The ZA state I think is not affected by the PSTATE.SM change (early
internal SME specs were listing this as unknown after SM clearing but I
can't find it in the latest spec). However, after the syscall, the user
won't be able to execute SME instruction until turning on PSTATE.SM
again.
Would the libc wrappers preserve PSTATE.SM? What I find a bit confusing
is that we only partially preserve some state while in streaming mode -
the ZA registers but not the SVE ones. Is the user more likely to turn
PSTATE.SM on for ZA processing or for SVE? If the former, we don't want
to unnecessarily save/restore some SVE state that the user doesn't care
about (can we even trap SVE instructions independently of SME while in
streaming mode?).
I'd find it clearer if we preserved PSTATE.SM and, w.r.t. the streaming
SVE state, we somewhat follow the PCS and not restore the regs (input
from the libc people welcomed).
> As things stand this would either result
> in more overhead or complicate the register save and restore a bit since
> if we're in streaming mode we currently assume that we should save and
> restore the full SVE register contents but normally in a syscall we only
> need to save and restore the FPSIMD subset. The overhead might go away
> anyway as a result of general work on syscall optimisation for SVE,
> though that work isn't done yet and may not end up working out that way.
>
> Having said that as with ZA userspace can just exit streaming mode to
> avoid any overhead having it enabled introduces and the common case is
> expected to be that it will have done so due to the PCS, it should be an
> extremely rare case - unlike keeping ZA active there doesn't seem to be
> any case where it would be sensible to want to do this and the PCS means
> you'd have to actively try to do so.
IIUC, the PCS introduced the notion of streaming-compatible functions
that preserve the SM bit. If they are non-streaming, SM should be 0 on
entry. It would be nice if we put the syscalls in one of these
categories, so either mandate SM == 0 on entry or preserve (the latter
being easier, I think, I haven't looked at what it takes to save/restore
the streaming SVE state; I may change my mind after reviewing at the
other patches).
> > If PSTATE.ZA is valid and the user does a fork() (well, implemented as
> > clone()), normally it expects a nearly identical state in the child.
> > With clone() if a new thread is created, we likely don't need the
> > additional ZA state. We got away with having to think about this for
> > SVE as the state is lost on syscall. Here we risk having a vaguely
> > defined ABI - fork() is disabled on arm64 for example but we do have
> > clone() and clone3().
>
> > Still thinking about this but maybe we could do something like always
> > copy the ZA state unless CLONE_VM is passed for example.
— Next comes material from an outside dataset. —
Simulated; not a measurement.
{"formula": "ScHfTaO6", "space_group": "P4_2nm", "property": "second-order optical susceptibility", "method": {"name": "r²SCAN perturbation theory to third order, for the electrons at low frequency with the ions held", "program": "The DFT code, with our own scripts for the figures over directions", "known_error": "In our tests on 17 crystals with gaps over 1.5 eV in r²SCAN, a main entry was typically 15% from the one measured with infrared light and at worst 3 times it, in NaNO₂, and small entries were far rougher."}, "notes": ["The response has local fields but no excitons, and keeps r²SCAN's own gap, which is about 4.0 eV on its k-mesh, though a mesh can miss the band edges.", "d is half of χ⁽²⁾, in Voigt's notation with x, y and z along a, b and c. Symmetry, and Kleinman's at low frequency, gives the entries that aren't listed, and all change sign in the inverted crystal.", "A powder's d is Kurtz and Perry's root mean square over orientations, which ignores phase matching. The largest d is a size, without its sign.", "Miller's ratio is the powder's d over the cube of the mean linear susceptibility.", "The values leave out spin–orbit coupling.", "The remaining notes are on the crystal's structure and ground state.", "In a wide-gap oxide of Ti, V, Nb, Ta, Mo or W, the gap in r²SCAN is typically 0 to 15% below the measured edge of absorption, by our tests."], "values": {"powder_d_pm_per_V": 0.64, "largest_d_with_pump_and_harmonic_polarised_alike_pm_per_V": 0.68, "light_polarised_for_that_d": "at θ = 60° from z, at any φ", "d_pm_per_V": {"d31": 0.67, "d33": -0.64}, "refractive_indices_for_light_polarised": {"across c": 2.12, "along c": 2.239}, "miller_ratio_pm_per_V": 0.013}, "structure": {"cell": {"a": 4.789, "c": 9.481}, "sites": [["Sc", "2a", 0, 0, 0], ["Hf", "2a", 0, 0, 0.3329], ["Ta", "2a", 0, 0, 0.6671], ["O", "4c", 0.1904, 0.1904, 0.5073], ["O", "4c", 0.1931, 0.1931, 0.8248], ["O", "4c", 0.2046, 0.2046, 0.1698]], "relaxed_in": "r²SCAN", "starting_structure": "a calculated one from the Alexandria database"}, "ground_state": {"method": "r²SCAN", "program": "dft", "energy_above_hull_meV_per_atom": 29, "magnetic_order": "none"}, "run_times": {"this_property": ["r²SCAN DFPT Raman tensors and χ⁽²⁾ with their ground state (18 atoms, 32 k-points, 108-point k-mesh for the density and further k-points of its own for the field's response): 3.9 min on 16 vCPUs (Intel Xeon)."]}}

It is
> > marginally more precise.
>
> We should definitely write this up a bit more explictly whatever we do,
> like I say I don't really have strong opinions here.
>
> There's also the interaction with the lazy save state to consider -
> TPIDR2 is cleared if CLONE_SETTLS is specified which would interfere
> with any lazy state saving that had already happened, though hopefully
> userspace is taking care of that as part of setting up the new thread so
> I think it's fine.
TPIDR2_EL0 should indeed be cleared in the child, it doesn't make sense
to start a thread with this reg pointing to a buffer in another thread
(not sure whether it needs to be tied to SETTLS but that works as well).
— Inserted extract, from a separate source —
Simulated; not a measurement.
{"formula": "Cs2CuCl2F4", "space_group": "I4/mmm", "property": "electric field gradients and quadrupole couplings", "method": {"name": "r²SCAN", "program": "dft", "known_error": "In our tests on 74 crystals, none a known magnet or with a U, 83 quadrupole couplings lay typically 10% from the measured ones, but small ones can be far off, and in four salts with nearly degenerate d orbitals Fe's Mössbauer splittings were mostly 1.6 to 3 times too large."}, "notes": ["The gradients are for atoms at rest. Vzz is the tensor's principal value of largest size. A coupling is the size of eQVzz/h, for the isotope's tabulated quadrupole moment Q (Stone, IAEA, INDC(NDS)-0833, 2021).", "The gradients are those of the magnetic state, whose order, uneven filling of the orbitals or slight distortion can give a site a gradient or an asymmetry that the structure's symmetry forbids. Where it makes a site's atoms differ, the largest is given. An NQR line leaves out the hyperfine field of that order, which would split it.", "The remaining notes are on the crystal's structure and ground state.", "r²SCAN can choose the wrong magnetic order, or give one to a crystal that really has none."], "caution": "The crystal's structure or ground state is in some doubt; see the notes after the results.", "values": {"sites": {"Cs": {"Vzz_1e21_V_per_m2": 5.03, "asymmetry": 0.0, "isotope": "133Cs", "quadrupole_coupling_size_MHz": 0.417, "highest_NQR_line_MHz": 0.089}, "Cu": {"Vzz_1e21_V_per_m2": 0.35, "asymmetry": 0.0, "Vzz_axis": "along c", "isotope": "63Cu", "quadrupole_coupling_size_MHz": 1.84, "highest_NQR_line_MHz": 0.922}, "Cl": {"Vzz_1e21_V_per_m2": 53.4, "asymmetry": 0.0, "isotope": "35Cl", "quadrupole_coupling_size_MHz": 105, "highest_NQR_line_MHz": 52.7}, "F": {"Vzz_1e21_V_per_m2": 10.4, "asymmetry": 0.26}}}, "structure": {"cell": {"a": 7.019, "c": 7.59}, "sites": [["Cs", "4d", 0, 0.5, 0.25], ["Cu", "2a", 0, 0, 0], ["Cl", "4e", 0, 0, 0.3637], ["F", "8h", 0.1876, 0.1876, 0]], "relaxed_in": "r²SCAN", "starting_structure": "a calculated one from the Alexandria database"}, "ground_state": {"method": "r²SCAN", "program": "dft", "energy_above_hull_meV_per_atom": 58, "magnetic_order": "antiferromagnetic"}, "notes_on_the_results": {"notes": ["By Löwdin's projections, Cu's d orbitals hold 9.14 electrons, and dxy + dx²−y² − (dxz + dyz)/2 − dz² is −0.47, with z along the axis of Vzz. These counts move charge from anions to cations, so they compare only between sites with like neighbours, and to about 0.03 electron. A positive imbalance makes Vzz more positive, but uneven p orbitals, which aren't counted, often outweigh it.", "The remaining notes are on the crystal's structure and ground state.", "Without a U, the gap in r²SCAN of a compound with moments on an open d shell can be several times too narrow."]}, "run_times": {"this_property": ["r²SCAN single point with electric field gradients (18 atoms, 108 k-points, spin-polarised): 31 s on 16 vCPUs (Intel Xeon).", "r²SCAN single point (18 atoms, 108 k-points, spin-polarised): 27 s on 16 vCPUs (Intel Xeon).", "Together these used 15 vCPU-minutes."]}}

In fork()+execve() cases, it doesn't make sense to preserve ZA in the
child but we can't tell at fork/clone3() time. OTOH, it probably doesn't
make much sense to call clone3() with PSTATE.ZA set either, so such copy
would rarely/never happen in the kernel. We'd just carry some code for
the classic fork() case.
(few hours later) I think instead of singling out fork() (clone3()
actually), we can just say that new tasks (process/thread) always start
with PSTATE.ZA == 0, PSTATE.SM == 0 (tbd for this) and TPIDR2_EL0 == 0
irrespective of any clone3() flags (even CLONE_SETTLS). The C library
will have to implement the lazy ZA saving in the parent before the
syscall and the child will automatically recover the state if it follows
the PCS.
--
Catalin
_______________________________________________
kvmarm mailing list
kvmarm@lists.cs.columbia.edu
https://lists.cs.columbia.edu/mailman/listinfo/kvmarm
next prev parent reply other threads:[~2022-02-14 18:20 UTC|newest]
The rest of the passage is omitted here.